What we need is a Democratic candidate who will show far more concern than the Bush administration has for those workers in manufacturing --- and now programmers and others whose job in information and telecommunications are being threatened in the Internet era by transfer abroad --- that the government will aid them, given that they've done nothing to deserve their lay-offs, while talking candidly to them and the American public that in a globalizing economy full of technological flux, even turmoil, more and more outsourcing of jobs is inevitable.

  • Permanent protection not only is a poor program, it's self-defeating: once you protect one industry, say steel, other industries that use those products as inputs suffer too. Good studies showed that more jobs were lost in the US economy during the 18-20 month-era of steel protection than saved in steel. We have the highest productivity in the world, and the highest standard of living, and productivity is continuing to steam ahead at remarkable and encouraging rates. One reason: the enormous competitive pressures within the US economy and from outside it.


  • Some temporary protection --- safeguards against import influxes --- can be used if it's in conformity with WTO rules and show that in two or three years the industry given it will be more competitive. That will invariably require lay-offs too.


 

What we need besides such limited use of safeguards are three things:

  • We need to accelerate better trade-adjustment assistance for laid-off workers, including the recent program, already tested successfully, that workers know what's best in their interests and will find their own retraining for new jobs: either in formal education or in job-training financed by business. What workers need is income-support to that end. The new labor department program pays the difference between what the workers were earning when laid-off and their current income --- either on new jobs or in formal educational training or in business-financed ones --- while they get retrained and search for better opportunities. Incentives are the key here. The program ends after a certain period: say, 18-24 months.


  • Politicians need to talk candidly to the US public and say that such changes in the job-market are inevitable: if anything, they will accelerate in a globalizing economy and our own information-based domestic economy. Fortunately, Americans show an unique willingness to start anew, move around, and look for new jobs and careers. Many even are eager for this. What they need is assistance of the sort just mentioned.


  • And politicians need to devise a program for halting the influx of illegal immigration from Mexico and Central America that is adding to low-wages in the US economy, even poverty, while straining the social services in the most affected areas like Southern California. An effective guest-worker program can be instituted for, say, agricultural workers if there are no Americans willing to take that kind of backbreaking job. The jobs should have at least minimum wages of the legal sort, decent housing, and decent access to schooling and health treatment. At the end of the contract, the workers have to return to Mexico or Central America. How to ensure this? A third of their wage can be kept in separate, interest-earning bank accounts that the workers can't have access to until they are resettled in their home countries.


Will they nonetheless try to return? Many, maybe most, might not if they can use the saved money for starting businesses at home: remember, Mexican workers here, to single them out, are enormously hard-working and willing to start businesses. If, however, they try to come back illegally, that is a problem of ensuring effective border controls; and it is simple demagogy to claim that we can't do this. The problem is a lack of political will: on the part of Democrats (and some Republicans) chasing after Hispanic votes in the future, and businesses and affluent families looking for cheap employees.

* * *

About this task:
According to the passage on trade, job losses and guest workers, what share of a guest worker's wage can be kept in a separate, interest-earning bank account?

* * *

Simulation summary

Ca2CeTaN4 (space group P2/m) / r2SCAN / ρλ product along the least favorable axis 32.8 ×10⁻¹⁶ Ω m²
La2BiS (space group R-3m) / r²SCAN+rVV10 / ρλ product along the least favorable axis 24.4 ×10⁻¹⁶ Ω m²
rhombohedral NaTl2Rh3O8 (space group R3m) / r2SCAN / ρλ product along the least favorable axis 595 ×10⁻¹⁶ Ω m²
YNiSi (space group Pnma) / r2SCAN / ρλ product along the least favorable axis 24.8 ×10⁻¹⁶ Ω m²
orthorhombic MgIrZn (space group Imma) / r2SCAN / ρλ product along the least favorable axis 29.6 ×10⁻¹⁶ Ω m²
tetragonal Sc4RuPt3 (space group P4/mmm) / r2SCAN / ρλ product along the least favorable axis 12.0 ×10⁻¹⁶ Ω m²
tetragonal TiPd4Zn2Ga (space group P4/mmm) / r2SCAN / ρλ product along the least favorable axis 21.9 ×10⁻¹⁶ Ω m²
monoclinic Y3Pt4Al7 (space group C2/m) / r2SCAN / ρλ product along the least favorable axis 42.6 ×10⁻¹⁶ Ω m²
hexagonal SrNi4B (space group P6/mmm) / r2SCAN / ρλ product along the least favorable axis 22.7 ×10⁻¹⁶ Ω m²
tetragonal CoNi3Ga4 (space group I4/mmm) / r2SCAN / ρλ product along the least favorable axis 23.7 ×10⁻¹⁶ Ω m²
trigonal MgMnAsO6 (space group P-31c) / r²SCAN+U / ρλ product along the least favorable axis 87.9 ×10⁻¹⁶ Ω m² / degree of spin polarization of the current 100 %
rhombohedral CuAu4Zn2Al (space group R-3m) / r2SCAN / ρλ product along the least favorable axis 11.0 ×10⁻¹⁶ Ω m²
YRh3Si7 (space group R-3c) / r2SCAN / ρλ product along the least favorable axis 156 ×10⁻¹⁶ Ω m²
hexagonal GdPdZn (space group P-62m) / r2SCAN / ρλ product along the least favorable axis 25.9 ×10⁻¹⁶ Ω m²
tetragonal La2MgNi3Ga4 (space group P-4m2) / r2SCAN / ρλ product along the least favorable axis 39.9 ×10⁻¹⁶ Ω m²
Cr3RhTe8 (space group R-3m) / r²SCAN+rVV10 / ρλ product along the least favorable axis 44.4 ×10⁻¹⁶ Ω m² / degree of spin polarization of the current 14 %
monoclinic Ca2Pt2Zn (space group C2/c) / r2SCAN / ρλ product along the least favorable axis 35.3 ×10⁻¹⁶ Ω m²
Ti4Cr2In5 (space group P2/m) / r2SCAN / ρλ product along the least favorable axis 82.2 ×10⁻¹⁶ Ω m²
monoclinic LaPdScTe3 (space group P2_1/m) / r²SCAN+rVV10 / ρλ product along the least favorable axis 713 ×10⁻¹⁶ Ω m²
BaCaAu2Ge2 (space group P-3m1) / r2SCAN / ρλ product along the least favorable axis 26.3 ×10⁻¹⁶ Ω m²
tetragonal VMo8 (space group I4/mmm) / r2SCAN / ρλ product along the least favorable axis 7.75 ×10⁻¹⁶ Ω m²
monoclinic V32N3 (space group P2/m) / r2SCAN / ρλ product along the least favorable axis 22.3 ×10⁻¹⁶ Ω m²
ZrRhIr2 (space group P4/mmm) / r2SCAN / ρλ product along the least favorable axis 9.24 ×10⁻¹⁶ Ω m²
TiPtCuAu (space group I-4m2) / r2SCAN / ρλ product along the least favorable axis 78.2 ×10⁻¹⁶ Ω m²
monoclinic Fe6Ga2Al (space group C2/m) / r2SCAN / ρλ product along the least favorable axis 19.0 ×10⁻¹⁶ Ω m² / degree of spin polarization of the current 75 %
Nb2WFe (space group P4/mmm) / r2SCAN / ρλ product along the least favorable axis 9.17 ×10⁻¹⁶ Ω m² / degree of spin polarization of the current -25 %
tetragonal YCu4Al8 (space group I4/mmm) / r2SCAN / ρλ product along the least favorable axis 18.1 ×10⁻¹⁶ Ω m²
orthorhombic CaAgSn3 (space group Cmmm) / r2SCAN / ρλ product along the least favorable axis 51.4 ×10⁻¹⁶ Ω m²
hexagonal MgMn3Ru3P4 (space group P-6m2) / r2SCAN / ρλ product along the least favorable axis 32.0 ×10⁻¹⁶ Ω m²
monoclinic KCu4F8 (space group C2/m) / r²SCAN+U / ρλ product along the least favorable axis 619 ×10⁻¹⁶ Ω m² / degree of spin polarization of the current -100 %
hexagonal Y5MgAl3 (space group P6_3/mcm) / r2SCAN / ρλ product along the least favorable axis 35.4 ×10⁻¹⁶ Ω m²
rhombohedral BaMg2Ni9 (space group R-3m) / r2SCAN / ρλ product along the least favorable axis 20.5 ×10⁻¹⁶ Ω m² / degree of spin polarization of the current 24 %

* * *

Response to this task:
A third of the wage.